EXTRACT PROVIDED:
+===+
AL-Lisaniyyat
Volume 20, Numéro 1, Pages 19-26
2014-06-28

Improving Performance Of Hmm-based Asr For Gsm-efr Speech Coding

Authors : Lallouani Bouchakour . Debyeche Mohamed .

Abstract

The Global System for Mobile (GSM) environment includes three main problems for Automatic Speech Recognition (ASR) systems: noisy scenarios, source coding distortion and transmission errors. The second, source coding distortion must be explicitly addressed. In this paper, we investigate different features extractions techniques for GSM EFR (Enhanced Full Rate) coding with the aim to improve the performance of ASR in the GSM domain. Specifically, we suggest extracting the recognition feature vectors directly from the encoded speech bit-stream instead of decoding it and subsequently extracting the feature vectors. The speaker independent recognition experiment was based on the Continuous Hidden Model Markov (CHMM). The performance of the proposed speech recognition technique was assessed using the ARADIGT transcoding with its 8 kHz downsampled version. Different experiments were carried out in order to explore feature calculation directly from the GSM EFR encoded parameters and to measure the degradation introduced by different aspects of the coder. The ARADIGIT database consists of 60 speakers (31 male speakers and 29 female speakers) pronouncing the ten Arabic digits, was built in order to conduct the necessary experiments. As a result, the proposed methods achieved higher performances in recognition accuracy, compared with the conventional methods employing Mel-Frequency Cepstral Coefficients MFCC. This paper presents two configurations used for extracting feature parameters for speech recognition over mobile communication; the decoded speech-based technique and the bitstream-based technique

Keywords

speech coding, GSM, EFR, CHMM, ASR, ARADIGT, MFCC, bit-strea
+===+
WHAT IS EXPECTED: According to the abstract on speech recognition over GSM EFR coding, how many male and how many female speakers does the ARADIGIT database contain?

RECORDED INFORMATION:
+===+
RPA at the same structures, 36 barriers of defects with H were on average 12% lower in r²SCAN, and 7 to 8% in HSE06 and DD-PBE0, while HISS's scattered by 12%. For 24 of bare vacancies, the root mean square difference was 5% in HSE06 and DD-PBE0, 10% in r²SCAN and 14% in HISS.", "lab_check": "Nothing that this method gives for defects in this film has been checked against measurements. What follows is of the same method in oxides of In, Ga and Zn alone. We found no measurement of single hops in a film, or of H⁻'s, so only H⁺'s long-range diffusion was tested. For H⁺ in crystalline In₂O₃, HSE06's diffusivity at 450 °C was 6 times the measured one, within our bar of 30 times, but its activation energy was 44% (0.21 eV) too high, which misses our bar of 25%. In amorphous InGaZnO₄, HSE06's diffusivity (a geometric mean of eight cells) was off from four measured ones by a factor of 14 (from the logarithms' root mean square), within the bar of 30, being about 60 times too low at 100 °C and 9 times too high at 400. Its activation energy was 61% (0.49 eV) over the slope through those four, which misses the bar of 25%, and the other methods' were 52 to 73% over. The four are from one study, by way of a later paper's figure, of films rich in H whose ratio we took to be 1:1:1, and don't lie on one line: deuterium's slope up to 200 °C is 0.89 eV, and H's from 300 °C is 1.29. In crystalline ZnO, where we set no bar as measured slopes disagree, HSE06's diffusivity at 300 °C was about 85 times two measured ones, which traps may lower. Models of films' anneals and transistors' drift that were built on like calculations have missed their tests against measurements.", "cell": {"atoms": "Sn22 Zn44 O88", "side_Å": 12.62, "film's_density_g/cm³": 5.98}, "site": "cell 5, site 136, an O that was chosen at random, apart from its cell's others", "charges": [{"charge": "+1", "start": {"hydrogen_is": "a hydroxyl", "hydrogen": [{"nearest_O_Å": 0.988, "next_O_Å": 1.74, "between_those_O_Å": 2.59, "nearest_O's_metals": "Zn at 1.98 Å (4 O), Sn at 2.15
+===+
TASK RESULT: 31 male speakers and 29 female speakers.